I really can’t work out what I think about internet forums. Are they home to thriving communities populated by like-minded individuals who share and debate information that make their hobby a richer experience? Or are they the domain of spineless - and often nameless - trouble-makers hell-bent on making mischief?
Like I said, I’m not sure which.
Mark Lloyd, head of the Angling Trust, has no such doubts, though. He has a very clear view on what he thinks about them - so much so that he’s just shut down the Trust’s own forum.
“Personal attacks and petty arguments” were, he said, to blame for the decision. He couldn’t, as the man at the helm of the sport’s governing body, risk fishing’s image in the eyes of the public. Name-calling and schoolyard squabbling is hardly a fitting backdrop to an organisation charged with steering angling’s ship through turbulent waters.
So, quite rightly, he pulled the plug. No arguments. No discussion. The forum just ceased to exist.
Naturally, not everyone’s happy. Critics claim the move is too draconian, too heavy-handed, too knee jerk. Arguments, they say, are par for the course when groups are brought together for debate. Fellow Angling Times columnist, Nev Fickling, an active forum user himself, described the move as ‘feeble’, stating that he found it hard to believe the site couldn’t find someone to police it properly.
But I think he’s missed the point.
While healthy dialogue is to be encouraged, outright group abuse, often aimed at an individual, is clearly unacceptable. I’ve seen users of certain sites publically humiliate and destroy people whose only ‘crime’ is to put in a claim for a fish that may or may not be 100 per cent authentic. That, in any sane person’s eyes, is just not on. As I’ve written before, these cowards treat the net like a cyber playground where, hidden under the cloak of anonymity, they act out the role of bully.
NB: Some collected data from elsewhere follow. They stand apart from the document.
Calculated properties

Task: estimate the PW91 result for orthorhombic Ni1 Si1 (Pmmn) (+3.6% strain applied along the [010] axis).
Answer: DOS within ~0.2 eV of E_F 0.286 states/eV per atom and Fermi-surface average of v_F 5.598 10⁵ m/s

Q: What does DFT-PBE give for In2AlP2As (Imm2)?
A: The electron effective mass m* is 0.09 m_e.

Task: estimate the DFT-PBEsol result for cubic Sn1 Zr3 (Fm3̄m) (+3% strain applied along the [111] axis).
Answer: unit cell dimension a 7.024 Å, theoretical density 7.528 g/cm^3, mean nearest-neighbour (NN) spacing 3.011 Å, shortest Sn nearest-neighbour distance 3.025 Å, longest Sn–X distance (X = first-shell neighbor) 3.090 Å and mean transverse normal strain -0.819 %

Q: What does EAM (force field) give for rhombohedral Fe2 Ni3 (R3̄m) (ε_biax = +0.75% in the (0001) plane)?
A: The E_strain is 1.234 meV/atom and the mean in-plane normal stress in the tension-positive convention is 2.340 GPa.

Q: What does DFT (r2SCAN) give for K2PbGeO4 (C2)?
A: The theoretical density is 4.975 g/cm^3, the mean nearest-neighbour (NN) spacing is 2.074 Å, the unit cell dimension a is 7.997 Å, the cell length b is 7.306 Å, the c lattice constant is 5.960 Å and the β (conventional cell) is 126.0 deg.

Q: What does DFT-PBE give for tetragonal N5 Ta4 (I4/m) (ε_biax = +2% in the (110) plane)?
A: The DOS within ~0.2 eV of E_F is 0.177 states/eV per atom.

Task: estimate the DFT-PBEsol result for tetragonal Ag1 Cu2 Pd1 (P4/mmm) (ε_biax = -1.5% in the (001) plane).
Answer: relative change in the (001) interplanar spacing 2.603 %

Task: estimate the PET-MAD-S 1.6 (machine-learned potential) result for hexagonal As1 W1 (P6₃mc).
Answer: atomic volume 17.2 Å3/atom

Task: estimate the DFT-PBEsol result for tetragonal Ca4 O1 P1 Sb1 (I4mm).
Answer: directional harmonic mean hole mass ⟨1/m_h*⟩⁻¹ 0.330 m_e

Q: What does SCAN give for tetragonal Ge2 Si2 Ta1 W1 (P4mm)?
A: The formation enthalpy is -0.17 eV atom⁻¹.

Task: estimate the r²SCAN+rVV10 result for orthorhombic B1 In1 N2 (Pmm2).
Answer: theoretical density 5.182 g/cm^3, mean nearest-neighbour (NN) spacing 1.596 Å, unit cell dimension a 2.855 Å, cell length b 6.222 Å, c lattice constant 5.542 Å and average nearest-neighbor distance at the 3-coordinate In site 2.021 Å

Task: estimate the rev-vdW-DF2 result for cubic Cd1 Mg3 O4 (Pm3̄m) (ε_biax = -1% in the (110) plane).
Answer: E_strain 2.222 meV/atom and mean in-plane normal stress in the tension-positive convention -3.149 GPa

Q: What does PET-OMat-S (machine-learned potential) give for Ge5Si (P3m1) (at 0.5 GPa)?
A: The atomic volume is 23.0 Å3/atom.

Task: estimate the DFT-PBEsol result for PdPt5Al6 (C2/m).
Answer: average nearest-neighbor distance at the 8-coordinate Pt site 2.648 Å

Q: What does WC give for NiAs-type MoN?
A: The DOS within ~0.2 eV of E_F is 0.465 states/eV per atom and the Fermi-surface average of v_F is 6.985 10⁵ m/s.

Task: estimate the DFT (r2SCAN) result for Co2B (I4/mcm).
Answer: DOS within ~0.2 eV of E_F 0.568 states/eV per atom, spin polarization near E_F -65.07 % and largest atomic spin magnetic moment 1.451 Bohr magnetons
In the lab, it shows an ordered moment of 0.764 μB (for Co, saturation magnetization).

Calculated properties

[r2SCAN+rVV10] In2SnGeBr6 (P4mm), 119Sn Mössbauer spectrum: Sn Mössbauer isomer shift with respect to CaSnO3 or SnO2 = 3.98 mm/s, Sn quadrupole splitting = 0.32 mm/s, EFG tensor eigenvalue Vzz for Sn = -3.88 ×10²¹ V/m², EFG asymmetry parameter η at the Sn site = 0.00
[r²SCAN] RaSr3Sn4O12 (Amm2), Mössbauer signal from 119Sn nuclei: Sn Mössbauer isomer shift with respect to CaSnO3 or SnO2 = 0.04 mm/s, Sn quadrupole splitting = -0.08 mm/s, EFG tensor eigenvalue Vzz for Sn = 0.84 ×10²¹ V/m², EFG asymmetry parameter η at the Sn site = 0.71
[r²SCAN] SrCr2SnO6 (R3), 119Sn Mössbauer spectrum: Sn Mössbauer isomer shift with respect to CaSnO3 or SnO2 = 0.41 mm/s, Sn quadrupole splitting = -0.46 mm/s, EFG tensor eigenvalue Vzz for Sn = 5.50 ×10²¹ V/m², EFG asymmetry parameter η at the Sn site = 0.00
[r²SCAN] Fe2TaSn (Fm-3m), 119Sn Mössbauer spectrum: Sn Mössbauer isomer shift with respect to CaSnO3 or SnO2 = 1.12 mm/s, Sn quadrupole splitting = 0.09 mm/s, EFG tensor eigenvalue Vzz for Sn = -1.14 ×10²¹ V/m², EFG asymmetry parameter η at the Sn site = 0.00
[r²SCAN] Ga2Sn (I4/mmm), Mössbauer signal from 119Sn nuclei: Sn Mössbauer isomer shift with respect to CaSnO3 or SnO2 = 2.80 mm/s, Sn quadrupole splitting = 0.11 mm/s, EFG tensor eigenvalue Vzz for Sn = -1.29 ×10²¹ V/m², EFG asymmetry parameter η at the Sn site = 0.00
[r²SCAN] ordered Cu3Sn0.5Si0.5 (Pmm2), Mössbauer signal from 119Sn nuclei: Sn Mössbauer isomer shift with respect to CaSnO3 or SnO2 = 1.54 mm/s, Sn quadrupole splitting = -0.20 mm/s, EFG tensor eigenvalue Vzz for Sn = 2.40 ×10²¹ V/m², EFG asymmetry parameter η at the Sn site = 0.02
[r2SCAN+rVV10] SnGe2S6 (C2/c), Mössbauer signal from 119Sn nuclei: Sn Mössbauer isomer shift with respect to CaSnO3 or SnO2 = 1.40 mm/s, Sn quadrupole splitting = 0.40 mm/s, EFG tensor eigenvalue Vzz for Sn = -4.44 ×10²¹ V/m², EFG asymmetry parameter η at the Sn site = 0.72
[r²SCAN] Nb2FeNiSn2 (I-42d), Mössbauer signal from 119Sn nuclei: Sn Mössbauer isomer shift with respect to CaSnO3 or SnO2 = 1.45 mm/s, Sn quadrupole splitting = 0.17 mm/s, EFG tensor eigenvalue Vzz for Sn = -1.82 ×10²¹ V/m², EFG asymmetry parameter η at the Sn site = 0.87
[r²SCAN] Ba2MnSnO6 (Fm-3m), Mössbauer signal from 119Sn nuclei: Sn Mössbauer isomer shift with respect to CaSnO3 or SnO2 = 0.08 mm/s, Sn quadrupole splitting = 0.00 mm/s, EFG tensor eigenvalue Vzz for Sn = 0.012 ×10²¹ V/m², EFG asymmetry parameter η at the Sn site = 0.00
[r2SCAN+rVV10] HgIn2SnBr4 (C2/m), Mössbauer signal from 119Sn nuclei: Sn Mössbauer isomer shift with respect to CaSnO3 or SnO2 = 4.21 mm/s, Sn quadrupole splitting = -0.15 mm/s, EFG tensor eigenvalue Vzz for Sn = 1.81 ×10²¹ V/m², EFG asymmetry parameter η at the Sn site = 0.02
[r²SCAN] SrInSn (P-6m2), Mössbauer signal from 119Sn nuclei: Sn Mössbauer isomer shift with respect to CaSnO3 or SnO2 = 1.90 mm/s, Sn quadrupole splitting = 1.00 mm/s, EFG tensor eigenvalue Vzz for Sn = -12.1 ×10²¹ V/m², EFG asymmetry parameter η at the Sn site = 0.00
[r²SCAN] Ag7ZnGa2Sn2 (Cmmm), Mössbauer signal from 119Sn nuclei: Sn Mössbauer isomer shift with respect to CaSnO3 or SnO2 = 2.26 mm/s, Sn quadrupole splitting = 0.18 mm/s, EFG tensor eigenvalue Vzz for Sn = -2.05 ×10²¹ V/m², EFG asymmetry parameter η at the Sn site = 0.53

| Compound | Space group | System | Method | Remark | Result | expt. |
|---|---|---|---|---|---|---|
| AlCu intermetallic | No. 123 | - | EAM (force field) | doubtful: it relaxed to a cell whose proportions differ from the given one's by over 8% | lowest optical phonon frequency at Γ (imaginary shown as negative) 253.7 cm^-1 | - |
| ordered Zr0.5Ti0.5O2 | No. 119 | uniaxial strain ε = +1.2% along [110] | PBEsol | - | cell parameter a 3.892 angstrom; lattice constant c 10.09 angstrom; mass per unit volume 4.412 g/cc; average distance from each atom to its closest neighbor 1.977 angstrom; min. Ti–1NN distance 1.959 angstrom; longest Ti–neighbour distance in the first coordination sphere 1.979 angstrom | unstrained Zr0.5Ti0.5O2 (orthorhombic, Pbcn): density = 5.15 g/cm³ (theoretical density from unit cell) |
| FeMnB (iron manganese boride) | No. 46 | - | PET-OMat-S (machine-learned potential) | without LO-TO splitting | highest Γ-point phonon frequency 584 cm^-1 | - |
| NbW3S2Se6 | No. 156 | - | GFN1-xTB (tight binding) | - | cell volume per atom 18 Å^3/atom | - |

DFT results

With DFT (LDA), we obtain for ordered PbZr₀.₅Ti₀.₅O₃ (No. 99) (-1.5% biaxial strain in the (001) plane) a volume of 13.0 Å³/atom.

DFT results

Au3Pt in R-3m, (11-20) slab, thickness t = 8.5 Å | v2-sregTM (remark: doubtful) | N(E) within ~0.2 eV of EF 0.480 states/eV per atom
In5NiPd6 in Immm, (001) slab, thickness t = 19.4 Å | HSE06 | theoretical Eg 0.00 eV
MnSb2 in Pa-3, (001) slab, thickness t = 9.7 Å | HSE06 | magnetization M 1.07 μB per atom
InNaK2P2 in C2/c, sulfur incorporated on the phosphorus sublattice (S_P), site fraction 1/8 | r2SCAN (remark: doubtful: it includes the strain energy of another functional's geometry) | ΔE_sub -0.45 eV
ZrGeSSe3 in P1 | PET-MAD-S 1.6 (machine-learned potential) (remark: doubtful: it includes the strain energy of another functional's geometry) | Zr2SSe3–Ge2SSe3 mixing energy (P-1 endmembers as reference) 53.63 meV/atom
Ti2C in P-3m1, neutral native titanium interstitial (Ti_i), 27-atom simulation cell, Ti-rich chemical potentials | PBEsol | energy of formation 3.75 eV
GaAgSc in P63/mmc, tantalum incorporated on the scandium sublattice (Ta_Sc), site fraction 1/12 | r2SCAN | ΔE_sub 1.57 eV
Al2CuPd6 in Fmmm | PET-OMAD-S (machine-learned potential) | volume 13.9 Å³ per atom
InCdTlBr6 in P312, (11-20) slab, thickness t = 7.0 Å | LDA | E_vac − E_VBM 7.22 eV
hcp Ni in P63/mmc, (11-20) slab, thickness t = 7.3 Å | LDA | workfunction 4.90 eV [lab value: Ni (Fm-3m): work function = 5 eV (approximate value, photoelectric)]
Bi2GaZr3Hf3 in P-62m, (10-10) slab, thickness t = 13.2 Å | PBEsol | γ_surf 1.56 J/m²
Ni3Sc2Si in P63/mmc, neutral nickel vacancy (V_Ni), 36-atom supercell, elemental reference states | SOGGA11 (remark: doubtful: it includes the strain energy of another functional's geometry) | energy of formation 1.87 eV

Neutral antisite Na on the Ag sublattice (site 1 of 2) in tetragonal Ag3Na5O4 [I4/mmm, #139] (24-atom cell) was studied in GGA-PBE, where its mean radial displacement of the defect's first coordination shell (positive outward) equals 0.050 Å and its maximum host-atom displacement equals 0.070 Å.
Within LDA, the neutral Sb vacancy (site 2 of 2) in trigonal ordered Ga0.75Al0.25As0.5Sb0.5 [P3m1, #156] (32-atom cell) is found to have a mean radial displacement of the defect's first coordination shell (positive outward) of -0.288 Å and a maximum host-atom displacement of 0.544 Å.
Within GGA-PBEsol, neutral antisite Fe on the Al sublattice in cubic Co2FeAl [Fm-3m, #225] (32-atom cell) is found to have a mean radial displacement of the defect's first coordination shell (positive outward) of -0.034 Å and a maximum host-atom displacement of 0.034 Å.
Within GGA-PBEsol, the neutral Zn vacancy in cubic ScTaReZn [F-43m, #216] (32-atom cell) is found to have a mean radial displacement of the defect's first coordination shell (positive outward) of -0.094 Å and a maximum host-atom displacement of 0.131 Å.
Neutral antisite Ge on the Si sublattice (site 3 of 4) in monoclinic SnSi2Ge3 [Cm, #8] (36-atom cell) was studied in GGA-PBEsol, where its mean radial displacement of the defect's first coordination shell (positive outward) equals 0.043 Å and its maximum host-atom displacement equals 0.048 Å.
The neutral S vacancy (site 1 of 5) in trigonal Cd6S5Se [P3m1, #156] (36-atom cell) was studied in GGA-PBEsol, where its mean radial displacement of the defect's first coordination shell (positive outward) equals -0.416 Å and its maximum host-atom displacement equals 0.702 Å.
Within r²SCAN, the neutral Cd vacancy in hexagonal NaCdP [P63mc, #186] (24-atom cell) is found to have a mean radial displacement of the defect's first coordination shell (positive outward) of 0.031 Å and a maximum host-atom displacement of 0.204 Å.
A neutral Hg vacancy in CdHgSe2 [P3m1] (36-atom cell) was studied in GGA-PBE, where its mean radial displacement of the defect's first coordination shell (positive outward) equals -0.182 Å and its maximum host-atom displacement equals 0.188 Å.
Simulation summary

DFT (PBEsol) run on In2GeSiO7 (space group Cm), +2% biaxial strain in the (001) plane, other dimensions held (remark: doubtful) finished: E_strained − E_unstrained = 7.883 meV/atom
Tersoff (force field) run on SiO2 (space group Pna2_1), uniaxial [001] strain of -0.75% finished: E_strained − E_unstrained = 0.250 meV/atom, σ_uniaxial (tensile > 0) = -0.682 GPa
DFT (PBEsol) run on LaY5Al2O12 (space group Cm), [001]–[010] shear strain: +1.12% finished: E_strained − E_unstrained = 0.292 meV/atom, stress in shear = 0.627 GPa
PET-OMAD-S+D3(BJ) (machine-learned potential) run on ordered AlP0.5Sb0.5 (space group P3m1), -1.5% strain along [11-20], no Poisson relaxation finished: E_strained − E_unstrained = 1.823 meV/atom, σ_uniaxial (tensile > 0) = -1.642 GPa
PET-OMat-S (machine-learned potential) run on W2C (space group P-31m), (10-10) biaxial strain, ε = +2.4% finished: E_strained − E_unstrained = 22.73 meV/atom, average in-plane stress (σxx + σyy)/2 (tensile > 0) = 11.29 GPa
DFT (PBEsol) run on wurtzite InSb, uniaxial [1-100] strain of -0.75% finished: E_strained − E_unstrained = 0.281 meV/atom, σ_uniaxial (tensile > 0) = -0.389 GPa
r2SCAN meta-GGA run on PbSiGe2 (space group P3m1), -0.75% biaxial strain in the (0001) plane (remark: doubtful: it includes the strain energy of another functional's geometry) finished: E_strained − E_unstrained = -1.151 meV/atom
vdW-DF2 run on PbSnSeTe (space group P4/mmm), (001) biaxial strain, ε = -1% finished: E_strained − E_unstrained = 2.175 meV/atom, average in-plane stress (σxx + σyy)/2 (tensile > 0) = -1.002 GPa
DFT (PBEsol) run on FeNiB2 (space group Pmc2_1), (001) biaxial strain, ε = +2.25% finished: E_strained − E_unstrained = 11.96 meV/atom, average in-plane stress (σxx + σyy)/2 (tensile > 0) = 11.03 GPa
DFT (PBE) run on HfSTe, 2D sheet, +0.5% in-plane biaxial strain finished: E_strained − E_unstrained = 0.430 meV/atom, mean in-plane 2D stress (positive = tensile) = 0.358 N/m
DFT (PBEsol) run on CdZnO2 (space group P3m1), -2.4% biaxial strain in the (0001) plane finished: E_strained − E_unstrained = 7.884 meV/atom, average in-plane stress (σxx + σyy)/2 (tensile > 0) = -3.576 GPa
SevenNet-l3i5 (machine-learned potential) run on 6H-SiC (space group P63mc), +5.4% shear strain between [11-20] and [0001] finished: E_strained − E_unstrained = 10.22 meV/atom, stress in shear = 5.790 GPa
PET-OMAD-S (machine-learned potential) run on Li4NbO4 (space group I4/m), (001)-plane biaxial strain: +1.5%, cell clamped out of plane finished: E_strained − E_unstrained = 2.867 meV/atom, average in-plane stress (σxx + σyy)/2 (tensile > 0) = 2.771 GPa
DFT (PBE) run on ordered Ba0.5Sr0.5Zr0.5Ti0.5O3 (space group Pmm2), uniaxial [001] strain of -1.5% finished: E_strained − E_unstrained = 1.627 meV/atom, σ_uniaxial (tensile > 0) = -2.362 GPa
PET-OMat-S (machine-learned potential) run on Ir3Co7 (space group P3m1), (0001) biaxial strain, ε = -0.5% finished: E_strained − E_unstrained = 0.887 meV/atom, average in-plane stress (σxx + σyy)/2 (tensile > 0) = -2.339 GPa
DFT-LDA run on AlTaO4 (space group Cmmm), +2% biaxial strain in the (100) plane finished: E_strained − E_unstrained = 14.54 meV/atom, average in-plane stress (σxx + σyy)/2 (tensile > 0) = 11.69 GPa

Computed values

Compound & Space group & Functional & Remark & Formation enthalpy [eV per atom] \\
\hline
PtSn4 & Ccce & PET-MAD-S 1.6 (machine-learned potential) & - & -0.22 \\
orthorhombic TeSnO₄ & Cmmm & r2SCAN meta-GGA & doubtful: it includes the strain energy of another functional's geometry & -1.34 \\
tetragonal TaNb₂Ru₃ & P4/mmm & SevenNet-0 (machine-learned potential) & - & -0.25 \\
orthorhombic IrNiSi₂ & Pmn2₁ & PET-OMat-S (machine-learned potential) & - & -0.60 \\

It isn’t just wrong, it’s normally in contravention of libel laws, too. What some forum users don’t seem to realise is the internet is subject to the same strict rules as broadcast and print media. Can you imagine some of the comments posted on threads ever appearing in a newspaper? Of course not.
Editors simply wouldn’t allow it.
But, for some reason, the custodians of many websites don’t seem to acknowledge that fact, trusting members who have posted over a period of time to act as moderators. Hardly the strictest security net is it?
While I hope I’m wrong, it won’t be long before someone in the fishing world, defamed on a public forum, does more than simply demand the removal of offending material. Sites will end up being shut and the owners will suffer heavy financial penalties. It’s not a matter of if but when.
The internet is a wonderful tool. But the all-encompassing qualities that make it so brilliant also provide its greatest flaw. As the Trust discovered last week, open access forums can be dangerous places - because above all else, they’ve given a voice to everybody, even those without the intelligence to deserve it.